Cheesy Crab & Cornbread Stuffed Mushrooms are a Southern-inspired appetizer that blends creamy crab filling with sweet cornbread and savory cheese, all tucked into tender mushroom caps. They’re flavorful, elegant, and perfect for parties or cozy nights in.


Ingredients

  • 20 large white or cremini mushrooms, stems removed
  • 1 cup cooked cornbread, crumbled
  • 6 oz lump crab meat (fresh or canned, drained)
  • 4 oz cream cheese, softened
  • 1/2 cup shredded cheddar or Monterey Jack cheese
  • 2 green onions, finely chopped
  • 2 cloves garlic, minced
  • 1 tsp Old Bay seasoning or Cajun seasoning
  • 1 tbsp butter or olive oil
  • Salt and pepper to taste
  • 1 tbsp chopped fresh parsley (optional, for garnish)

Instructions

  1. Preheat oven to 375°F (190°C) and prepare a baking sheet with parchment paper or non-stick spray.
  2. Clean mushrooms with a damp cloth and remove stems. Set caps aside.
  3. In a skillet, heat butter or olive oil and sauté garlic and green onions for 1 minute until fragrant.
  4. In a bowl, combine cornbread crumbs, crab meat, cream cheese, shredded cheese, sautéed aromatics, seasoning, salt, and pepper. Mix until well blended.
  5. Spoon filling into each mushroom cap, mounding slightly.
  6. Arrange stuffed mushrooms on the baking sheet and bake for 20–25 minutes, until mushrooms are tender and tops are golden.
  7. Garnish with chopped parsley and serve warm.

Notes

  • Add chopped bacon or sausage for a heartier version.
  • Mix in diced red bell pepper or jalapeño for extra flavor.
  • Use a cheese blend like Gruyère or fontina for a fancier touch.
  • Swap cream cheese with Greek yogurt or mashed avocado for a lighter option.
++++++++
### Exercise goal
According to the stuffed mushroom recipe, how long are the garlic and green onions sautéed?
++++++++
## wurtzite AlN in P6_3mc, hexagonal, manganese atom occupying an aluminum lattice site (Mn_Al), neutral charge state, spin moment 4 μB, defect density 1×10²⁰ cm⁻³
r2SCAN + T-matrix and Boltzmann transport results
remark: this method missed its lab check; leaves out scattering by the defect's spin or reorientation
mean phonon relaxation rate due to defect scattering at 2 THz: 1.0 ns⁻¹
mean phonon relaxation rate due to defect scattering at 3 THz: 6.9 ns⁻¹
mean phonon relaxation rate due to defect scattering at 4 THz: 41 ns⁻¹
mean phonon relaxation rate due to defect scattering at 6 THz: 210 ns⁻¹
mean phonon relaxation rate due to defect scattering at 8 THz: 91 ns⁻¹
mean phonon relaxation rate due to defect scattering at 12 THz: 75 ns⁻¹

## 4H-SiC, chromium atom occupying a silicon lattice site (Cr_Si), 4H phase, Si h-site, charge q = 0, 2 unpaired spins, defect density 1e20 cm⁻³
PBEsol (partly with r2SCAN force constants) + T-matrix and Boltzmann transport results
remark: the same calculation in r2SCAN missed its lab check; leaves out scattering by the defect's spin or reorientation; from a small supercell, whose images affect the defect strongly
mean phonon relaxation rate due to defect scattering at 2 THz: 0.16 ns⁻¹
mean phonon relaxation rate due to defect scattering at 3 THz: 0.98 ns⁻¹
mean phonon relaxation rate due to defect scattering at 4 THz: 4.4 ns⁻¹
mean phonon relaxation rate due to defect scattering at 6 THz: 140 ns⁻¹
mean phonon relaxation rate due to defect scattering at 8 THz: 99 ns⁻¹
mean phonon relaxation rate due to defect scattering at 12 THz: 66 ns⁻¹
++++++++
### Task answer
1 minute, until fragrant.